I recently heard an interview with a former politician.  He was asked what he thought of President Trump undermining so much of current environmental protection policies.  He said it didn’t really matter all that much because we’ve never had meaningful environmental policies.  We just do token things to make us feel better about ourselves and ignore the mess we make.

So, how do we even know what is right?  How do we even know what God wants?  We regularly pray, “Thy kingdom come.  Thy will be done,” but what does that mean?  How do we live that out?  Martin Luther’s morning prayer in the Small Catechism includes, “I ask that you would also protect me today from sin and all evil, so that my life and actions may please you.”  But what does that mean?  With our limited knowledge and the complete mess that we are as a species, how can we even begin to know that we are pleasing God?

Yes, we have every right to want miracles, and to want clear teachings from God.  And we have every right to be scared or mad because of the absence of them.  But unless you have an inside track into the mind of God that I don’t have, we’re all in the same boat here.

So thus enters the real truth that we need.  It is the truth of God’s grace.  God knows our needs and our yearnings.  God knows they are deep and that they are ultimate for us.  And yet God, in God’s infinite wisdom (or perhaps foolishness depending on your point of view) does not give us magic solutions to our problems.  Yet God does not let us wallow around abandoned in our mess either.
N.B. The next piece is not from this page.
0.5, 0.1667, 0.1109], ["Si", 0.6667, 0.5, 0.1109], ["Si", 0.8333, 0.8333, 0.1109], ["Si", 0.6667, 1.0, 0.1109], ["Si", 0.8333, 0.3333, 0.1109], ["Si", 0.0, 0.6667, 0.1109], ["Si", 0.0, 0.1667, 0.1109], ["C", 0.1667, 0.6667, 0.1248], ["C", 0.3333, 0.0, 0.1248], ["C", 0.1667, 0.1667, 0.1248], ["C", 0.3333, 0.5, 0.1248], ["C", 0.5, 0.8333, 0.1248], ["C", 0.5, 0.3333, 0.1248], ["C", 0.6667, 0.6667, 0.1248], ["C", 0.8333, 0.0, 0.1248], ["C", 0.6667, 0.1667, 0.1248], ["C", 0.8333, 0.5, 0.1248], ["C", 0.0, 0.8333, 0.1248], ["C", 0.0, 0.3333, 0.1248], ["Si", 0.1667, 0.6667, 0.1664], ["Si", 0.3333, 0.0, 0.1664], ["Si", 0.1667, 0.1667, 0.1664], ["Si", 0.3333, 0.5, 0.1664], ["Si", 0.5, 0.8333, 0.1664], ["Si", 0.5, 0.3333, 0.1664], ["Si", 0.6667, 0.6667, 0.1664], ["Si", 0.8333, 0.0, 0.1664], ["Si", 0.6667, 0.1667, 0.1664], ["Si", 0.8333, 0.5, 0.1664], ["Si", 0.0, 0.8333, 0.1664], ["Si", 0.0, 0.3333, 0.1664], ["C", 1.0, 0.5, 0.1801], ["C", 0.1667, 0.8333, 0.1801], ["C", 0.0, 0.0, 0.1801], ["C", 0.1667, 0.3333, 0.1801], ["C", 0.3333, 0.6667, 0.1801], ["C", 0.3333, 0.1667, 0.1801], ["C", 0.5, 0.5, 0.1801], ["C", 0.6667, 0.8333, 0.1801], ["C", 0.5, 1.0, 0.1801], ["C", 0.6667, 0.3333, 0.1801], ["C", 0.8333, 0.6667, 0.1801], ["C", 0.8333, 0.1667, 0.1801], ["Si", 1.0, 0.5, 0.2218], ["Si", 0.1667, 0.8333, 0.2218], ["Si", 0.0, 0.0, 0.2218], ["Si", 0.1667, 0.3333, 0.2218], ["Si", 0.3333, 0.6667, 0.2218], ["Si", 0.3333, 0.1667, 0.2218], ["Si", 0.5, 0.5, 0.2218], ["Si", 0.6667, 0.8333, 0.2218], ["Si", 0.5, 1.0, 0.2218], ["Si", 0.6667, 0.3333, 0.2218], ["Si", 0.8333, 0.6667, 0.2218], ["Si", 0.8333, 0.1667, 0.2218], ["C", 0.1667, 0.6667, 0.2357], ["C", 0.3333, 0.0, 0.2357], ["C", 0.1667, 0.1667, 0.2357], ["C", 0.3333, 0.5, 0.2357], ["C", 0.5, 0.8333, 0.2357], ["C", 0.5, 0.3333, 0.2357], ["C", 0.6667, 0.6667, 0.2357], ["C", 0.8333, 0.0, 0.2357], ["C", 0.6667, 0.1667, 0.2357], ["C", 0.8333, 0.5, 0.2357], ["C", 0.0, 0.8333, 0.2357], ["C", 0.0, 0.3333, 0.2357], ["H", 0.1667, 0.6667, 0.2593], ["H", 0.3333, 0.0, 0.2593], ["H", 0.1667, 0.1667, 0.2593], ["H", 0.3333, 0.5, 0.2593], ["H", 0.5, 0.8333, 0.2593], ["H", 0.5, 0.3333, 0.2593], ["H", 0.6667, 0.6667, 0.2593], ["H", 0.8333, 0.0, 0.2593], ["H", 0.6667, 0.1667, 0.2593], ["H", 0.8333, 0.5, 0.2593], ["H", 0.0, 0.8333, 0.2593], ["H", 0.0, 0.3333, 0.2593], ["La", 0.7219, 0.1102, 0.7189], ["O", 0.6401, 0.8098, 0.6392], ["O", 0.6221, 0.8772, 0.7469], ["Si", 0.9911, 0.6821, 0.7738], ["O", 0.8773, 0.353, 0.8384], ["O", 0.1584, 0.411, 0.8043], ["Si", 0.0538, 0.8301, 0.8313], ["La", 0.0508, 0.2892, 0.6784], ["O", 0.2647, 0.7581, 0.9097], ["La", 0.8482, 0.8401, 0.6744], ["O", 0.5124, 0.6578, 0.9054], ["O", 0.2727, 0.5647, 0.858], ["O", 0.4649, 0.4644, 0.9658], ["O", 0.3272, 0.2491, 0.8543], ["O", 0.4007, 0.8577, 0.7763], ["O",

Grace is defined as unearned, or unmerited favor.  If God gave us miracles to turn us to Him, we’d be missing the whole point.  We’d turn to God because we wanted more, not because we felt loved.  And if God gave us clear answers to everything and the will-power to do it all on our own, then we’d be able to earn our way into deserving God’s love.

The only way our faith can be truly authentic and not coerced, is if it is based on grace.  Ironically we need to realize that we are in a mess that we cannot get out of.  We need to know that we are absolutely deprived of the ability to reach God or to do things that God wants.  If we could do those things we’d pat ourselves on the back for how good we are, or were capable of being.  But as it is, the only thing we can say for sure about the human condition is that we can mess things up particularly well.

What God truly wants from us, and what truly brings about God’s kingdom is not a righteous set of actions or a superior ethic, or a truly good environmental protection policy.  It is a relationship with God based on knowing that the goodness only ever flows one way – from God to us.  In the midst of our powerlessness, God invites us to trust in the power of his love.

Miraculous solutions to problems only builds a shallow consumptive love and a weak faith.  Crying to God in helplessness opens us to the amazingness that God loves us unconditionally.  If you plan to exploit that unconditional love you’ve missed the point.  If you can be in awe of it, then it becomes powerful in your life.  It is a source of true life and energy.

Yes, on one level I deeply want miracles to happen all around me.  But at a deeper level I’m glad they don’t.  Jesus performed miracles to prove that he indeed was the Son of God.  He was both divine and human.  But he did not perform miracles in order to convert people.  Over and over again he rejected those who wanted miracles and deeds of power from him.

Instead, well, you know the story well.  Instead he died in the midst of the mess we people make.  There was nothing miraculous there.  It is actually the powerlessness of our faith that is the strength of our faith.

So, cry out to God with the broken mess we live in.  Use that as a foundation to receive God’s grace.  And then, discover what it is to be truly fully human and alive.